Monday, March 21, 2016

Reflections on Bonhoeffer’s Life Together – 15

Bonhoeffer defines “spiritual community” as that community which is created by the Holy Spirit and founded solely on Jesus Christ (page 13). He writes, “In this respect it differs absolutely from all other communities,” (page 13). Bonhoeffer defines an “emotional community” as that which comes from the “natural” man. He argues that the basis of spiritual reality is the “clear, manifest Word of God”; and that the basis of emotional reality are the “dark…desires of the human soul,” (Pages 13 – 14). He further argues, “The basis of spiritual community is truth; the basis of emotional community is desire,” (page 14). Dietrich Bonhoeffer, Life Together, Fortress Press, 2015 (Reader’s Edition).

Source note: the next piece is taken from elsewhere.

DFT results

* MgCd3Ag4 (space group Im-3m): DFT (LDA) (remark: doubtful: it includes the strain energy of another functional's geometry) mixing enthalpy with respect to Pm-3m MgAg and Pm-3m CdAg -7.335 meV/atom
* Mg3CdAg4 (space group Im-3m): DFT (LDA) (remark: doubtful: it includes the strain energy of another functional's geometry) mixing enthalpy with respect to Pm-3m MgAg and Pm-3m CdAg -7.434 meV/atom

Bonhoeffer’s discussion of the difference between spiritual community and emotional community requires reading and rereading and then more rereading. His examples of emotional community, which I will explore in future posts, provides insight into why he felt compelled to work through these distinctions. Yet, while his examples of the dangers of what he terms “emotional community” serve as sober warnings and correctives – and as you’ll see I agree with some of his pointed examples – I think that Biblically-based life together is more complex in its theology and its Biblically-based outworking than what we read in this particular section  of Life Together.

I want to hasten to observe that Bonhoeffer wrote Life Together in the midst of Hitler’s reign of terror; Bonhoeffer and fellow pastors and Christians were enduring persecution, never knowing what the next day or hour might bring. He didn’t have the leisure to attempt a well-rounded discussion of his subjects, he didn’t have the time to anticipate and answer questions that might arise in a reader’s mind – his goal, as I understand it, was to produce a core document to guide the church in its life together. Bonhoeffer was laying a foundation and providing a framework upon which and within which Christians could live as a worshipping, edifying, and witnessing community. In this respect the result is a book that should be read and discussed by Christians and which should be required reading in seminaries.

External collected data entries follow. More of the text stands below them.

C14H10BrN3O3S (#2) by r2SCAN+rVV10 -> heat of formation -0.1 eV per atom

1. wurtzite AlN (P63mc), at 3 GPa: DFT (PBEsol) calculated band gap 4.2 eV [lab value: AlN (hexagonal, P63mc) at ambient pressure: band gap 6.28 eV (0 K)]
2. 3C-SiC (F-43m), -1% uniaxial strain along [110]: GFN1-xTB (tight binding) calculated band gap 1.9 eV [lab value: unstrained SiC (β, sphalerite, F-43m): band gap 2.3 eV (298 K)]
3. BN (F-43m), +2% biaxial strain in the (001) plane: GLLB-SC calculated band gap 6.0 eV [lab value: unstrained BN (zincblende, F-43m): band gap 6.4 eV (300 K, indirect)]
4. 2H-SiGe, -1.6% (0001) biaxial strain: GW (G0W0 from PBE) calculated band gap 0.9 eV [lab value: Si0.5Ge0.5 (alloy, amorphous): optical gap 1.45 eV (film, hydrogenated a-Si,Ge:H, about 50 at.% Ge, glow discharge, Tauc plot)]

Calculations on the Cu1 Ni1 (11-20) surface in P-6m2 (7.4 Å thin film) with r2SCAN yield an E_vac − E_F of 4.4 eV. Calculations on the neutral thallium vacancy (V_Tl) in Ni2 S2 Tl1 in I4/mmm (relative to the pure elements, supercell of 25 atoms) with PET-OMat-S (machine-learned potential) yield a formation energy E_f of 0.2 eV.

While the Bible distinguishes between the “natural” and the “spiritual” (1 Corinthians Chapter Two is a good example), this does not mean that the desires of the soul are always wrong, always aberrant, and certainly not always “dark”. While Bonhoeffer does not use the term “always” in the above quote, neither does he balance his statement about the soul when contrasting it with the Holy Spirit and this can lead to misunderstanding about the place of the soul in our relationship with God and with each other.

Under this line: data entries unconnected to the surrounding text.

{"compound": "gas-phase reaction Ru(C2H5)Cp(CO)2 + Si(OH)(NH2)3 → Ru(OSi(NH2)3)Cp(CO)2 + C2H6", "system": "second reactant: a molecular model of a silanol on nitride; surface modeled: silicon nitride", "method": "ωB97M-V//ωB97X-D3(BJ)", "Eckart tunneling factor at the highest transition state (100 °C)": 2.5, "Eckart tunneling factor at the highest transition state (200 °C)": 1.7, "Eckart tunneling factor at the highest transition state (300 °C)": 1.4, "Eckart tunneling factor at the highest transition state (400 °C)": 1.3}
{"compound": "gas-phase reaction MoOCl4 + cyclo[OSiH2OSiH2OSiH2OSiH2] → MoO(OSiH2OSiH2OSiH2OSiH2Cl)Cl3", "system": "second reactant: a molecular model of a siloxane ring of four Si; surface modeled: silica", "method": "ωB97M-V//ωB97X-D3(BJ)", "Eckart tunneling factor at the highest transition state (100 °C)": 1, "Eckart tunneling factor at the highest transition state (200 °C)": 1, "Eckart tunneling factor at the highest transition state (300 °C)": 1, "Eckart tunneling factor at the highest transition state (400 °C)": 1}
{"compound": "the gas-phase addition Nb((CH3)3CN)(N(CH3)2)3 + NH3 → Nb((CH3)3CNH)(N(CH3)2)3(NH2)", "method": "ωB97M-V//ωB97X-D3(BJ)", "Eckart tunneling factor at the highest transition state (100 °C)": 6.5, "Eckart tunneling factor at the highest transition state (200 °C)": 2.9, "Eckart tunneling factor at the highest transition state (300 °C)": 2, "Eckart tunneling factor at the highest transition state (400 °C)": 1.6}
{"compound": "the gas-phase silylation Cu(Me-amd) + SiH4 → Cu(SiH3) + HMe-amd", "system": "HMe-amd: N,N'-dimethylacetamidine, Me-amd: N,N'-dimethylacetamidinate", "method": "ωB97M-V//ωB97X-D3(BJ)", "Eckart tunneling factor at the highest transition state (100 °C)": 1, "Eckart tunneling factor at the highest transition state (200 °C)": 1, "Eckart tunneling factor at the highest transition state (300 °C)": 1, "Eckart tunneling factor at the highest transition state (400 °C)": 1}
DFT results

r2SCAN+rVV10 with HSE06 band edges run on orthorhombic RuAs₂(010)/orthorhombic CdP₂(100) heterointerface finished: valence band offset ΔE_v (positive if lower in CdP₂) = 0.11 eV, conduction band offset ΔE_c (positive if lower in CdP₂) = -1.01 eV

r²SCAN on r²SCAN+rVV10 geometries predicts that a surface Ru atom (bonded to 9 Ru, and to Si of the adsorbate; level with the adsorbate-free surface's top heavy atom) beside reacted SiCl4 (split into Cl3Si (on Ru) and Cl (on Ru)) on adsorbate-free Ru (0001) facet (coverage 0.99 per nm²) (remark: other products may be lower) has a Q_Bader of Ru (ground state) of -0.31 e and a Ru Bader charge (core-hole state, incl. hole charge) of -0.59 e.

We are to love the Lord our God with all of our heart and all of our soul (Mark 12:30); as we live in obedience to God’s Word our souls are purified (1 Peter 1:22); and our sanctification encompasses the entire person – spirit, soul, and body (1 Thess. 5:23). The spiritual community founded in Christ and created by the Holy Spirit is a community of people in the Trinity, and these people have souls – the Biblical picture of redemption is one of the whole person – spirit, soul, and body.

 Bonhoeffer writes, ““The basis of spiritual community is truth; the basis of emotional community is desire.” While there is selfish desire, there is also desire born of hunger for the divine, there is the desire of coming home to God, the desire of finding that city whose builder and maker is God, the desire of discovering who we are and why we are here and where we should be going. Bonhoeffer will touch on this again in Life Together and I will question his view on this point. Desire can be truth, and truth can be desire – just ask anyone who has come to know Christ (such as C.S. Lewis) through what has been termed the “dialectic of desire” – more than one person has been surprised by joy.

I don’t know if Bonhoeffer is reacting against pietistic elements of the church or not, but I do know that intellectual “truth” without heart experience is a platonic relationship – we need a marriage of the heart and mind – Christ redeemed the whole person and we are to live as whole people. So I think we need to recognize that life together incudes desire formed by truth and truth informed by desire.


Bonhoeffer didn’t live long enough to expand on his thoughts or to answer our questions, and since he was a young man when he died he was a young man when he wrote – but he has given us a thought-provoking and challenging document in Life Together, a document which, whether we agree with everything in it or not, is worthy to be our companion.